The meeting brought together former prime ministers and foreign ministers, officials from the United Nations and regional organizations, diplomats, journalists, academics, experts on the Middle East and Europe, and representatives of civil society. The setting was the Schloss Leopoldskron in Salzburg, Austria.

Among the speakers and panelists were former Prime Ministers Kevin Rudd of Australia, Mahmoud Gebril of Libya, Sid Ahmed Ghozali of Algeria, and Barham Salih of the Regional Government of Iraqi Kurdistan; former Foreign Ministers Antonio de Aguiar Patriota of Brazil, Ana Palacio of Spain, and Abubakr Qirbi of Yemen; Turki Al Faisal, chairman of the King Faisal Center for Research and Islamic Studies; Paul Bekkers, Director of the Office of the Secretary-General of the Organization for Security and Cooperation in Europe (OSCE); Snežana Samardžić-Marković, Director-General for Democracy of the Council of Europe; Udo Janz, former head of the New York office of the UN High Commissioner of Refugees; Steven Erlanger, New York Times Chief Diplomatic Correspondent for Europe, and Natalie Nougayrède, The Guardian Foreign Affairs Commentator.

Speaking for IPI were its President, Terje Rød–Larsen; Vice President, Adam Lupel, and Senior Adviser, Nasra Hassan.

The two-day gathering included an introductory working dinner and three discussion sessions entitled “Mapping the New Geopolitics- Europe: Russia, Brexit, and the Future of the European Union” and “Changing Relations in the Middle East and North Africa: What Comes Next?” A closed fourth session charted progress in the operations of a Task Force for Regional Cooperation in the Middle East. The meeting was conducted under the Chatham House rule of non-attribution.

Of concern to many speakers was the future of multilateralism in a world that UN Secretary-General António Guterres has described as one of “disorganized multipolarity.”

Participants cited the diminished interest in multilateral cooperation by the United States as cause for worrying about the future of the multilateral system without an agreed upon leader and any sense of universal rules. It was argued that we are now in a more transactional world, one that introduces national and regional rivalries into the search for universal solutions. One speaker remarked that large states will increasingly go outside the multilateral system because less structure benefits them while more structure is seen as limiting them.

There was an emphasis on the current state of disrepair in international institutions at a time when states are reclaiming sovereignty from those institutions and leaving them weakened. Social media has greatly amplified the influence of national lawmakers seeking to influence international policy.

It was argued that strengthening regional and global institutions is necessary to forestall a drift into disorder and even chaos in the global trading system. Participants cited the inability of individual nations to tackle such problems as climate change and decried the unwillingness of the great powers to plug the gap.

Speakers in the session on Europe noted that despite the tremendous economic benefits of membership in the European Union, support for the EU at the national level is seen as a political liability. National leaders frequently find it easy to “blame Brussels” for their own failures.
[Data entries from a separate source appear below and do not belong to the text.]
Relaxed structures: Pm-3m KMgF3(110) on Pm-3m LaAlO3(110)

1 cell of KMgF3(110) on 1 of LaAlO3(110), with [001] along [001]; the film is strained by −4.4% and −4.4% in the plane and +3.4% along its normal. The learned potential PET-MAD placed the film on the substrate, for up to three pairs of terminations. DFT then relaxed up to 6 Å on each side of the interface, with the rest of the substrate held and the rest of the film rigid, and the same atoms of each slab alone.

The interface (7 Al, 21 F, 7 K, 7 La, 7 Mg and 21 O atoms), relaxed in r2SCAN+rVV10:
70
Lattice="3.7748 0 0 0 5.3384 0 0 0 51.84" pbc="T T F"
O 1.888 4.324 6.711
O 0.001 2.528 7.611
La 0.001 5.275 7.675
Al 1.889 2.824 7.784
O 1.889 1.278 8.919
O 1.887 3.895 9.237
O 0 0.019 10.395
Al 1.888 0.003 10.394
La 3.773 2.647 10.421
O 1.888 1.38 11.688
O 1.89 4.064 11.803
La 0 0 13.071
O 0 2.669 13.071
Al 1.887 2.669 13.071
O 1.887 1.335 14.405
O 1.887 4.004 14.405
O 0 0 15.74
Al 1.887 0 15.74
La 0 2.669 15.74
O 1.887 1.335 17.075
O 1.887 4.004 17.075
La 0 0 18.409
O 0 2.669 18.409
Al 1.887 2.669 18.409
O 1.888 4.035 19.714
O 1.888 1.363 19.777
O 0 0.009 21.091
Al 1.887 0.001 21.076
La 3.774 2.659 21.091
O 1.888 3.962 22.34
O 1.887 1.278 22.501
O 0.001 2.639 23.705
La 3.774 5.297 23.718
Al 1.888 2.749 23.753
O 1.887 4.169 24.95
F 1.888 1.465 25.16
F 0 0.133 26.507
K 0 2.759 26.568
Mg 1.888 5.334 26.561
F 1.888 1.355 28.011
F 1.888 4.045 28.023
K 0.001 0.034 29.465
F 0 2.702 29.456
Mg 1.888 2.691 29.454
F 1.888 1.36 30.902
F 1.888 4.028 30.902
F 0.001 0.024 32.347
Mg 1.888 0.024 32.347
K 0.001 2.693 32.347
F 1.888 1.359 33.79
F 1.888 4.028 33.79
K 0.001 0.024 35.233
F 0.001 2.693 35.233
Mg 1.888 2.693 35.233
F 1.888 1.359 36.676
F 1.888 4.028 36.676
F 0.001 0.024 38.12
Mg 1.888 0.024 38.12
K 0.001 2.693 38.12
F 1.888 1.359 39.563
F 1.888 4.028 39.563
K 0.001 0.004 40.981
F 0.002 2.696 41.008
Mg 1.89 2.692 41.021
F 1.887 1.287 42.372
F 1.887 3.961 42.542
Mg 1.889 0.085 43.86
F 0.001 5.11 44.045
K 0.001 2.586 44.057
F 1.887 1.425 45.156

The strained slab of Pm-3m KMgF3(110) alone (21 F, 7 K and 7 Mg atoms), relaxed in r2SCAN+rVV10:
35
Lattice="3.7748 0 0 0 5.3384 0 0 0 33.6" pbc="T T F"
F 1.887 1.428 6.89
K 3.774 2.581 7.969
F 0 5.112 8.005
Mg 1.887 0.08 8.171
F 1.887 3.948 9.481
F 1.888 1.269 9.671
F 0.001 2.688 11.025
Mg 1.888 2.686 11.01
K 0.001 5.335 11.047
F 1.888 1.368 12.486
F 1.888 4.034 12.45
F 0.002 0.019 13.915
Mg 1.889 0.019 13.915
K 0.002 2.689 13.915
F 1.889 1.354 15.358
F 1.889 4.023 15.358
K 0.002 0.019 16.801
F 0.002 2.689 16.801
Mg 1.889 2.689 16.801
F 1.889 1.354 18.244
F 1.889 4.023 18.244
F 0.002 0.019 19.688
Mg 1.889 0.019 19.688
K 0.002 2.689 19.688
F 1.889 1.354 21.131
F 1.889 4.023 21.131
K 0.002 5.338 22.549
F 0.002 2.691 22.576
Mg 1.89 2.687 22.588
F 1.887 1.282 23.94
F 1.888 3.956 24.11
Mg 1.89 0.08 25.427
K 0.002 2.581 25.625
F 0.002 5.105 25.612
F 1.888 1.42 26.723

At the same time, they acknowledged that populism takes root best when a large number of citizens feel themselves deprived of opportunities.

The discussion on Europe focused on the fact that while migration remains an opportunity for Europe, it is widely viewed as a threat to Europe. One speaker noted that terrorism was mostly home grown but the perception is that it is caused by migrants. There also is continuing confusion for the public, in the media and among policy makers on the difference between migrants and refugees.

The conversation on the Middle East stressed the centrality of Iraq to any regional solution because of the involvement of all the powers vying for influence in the area.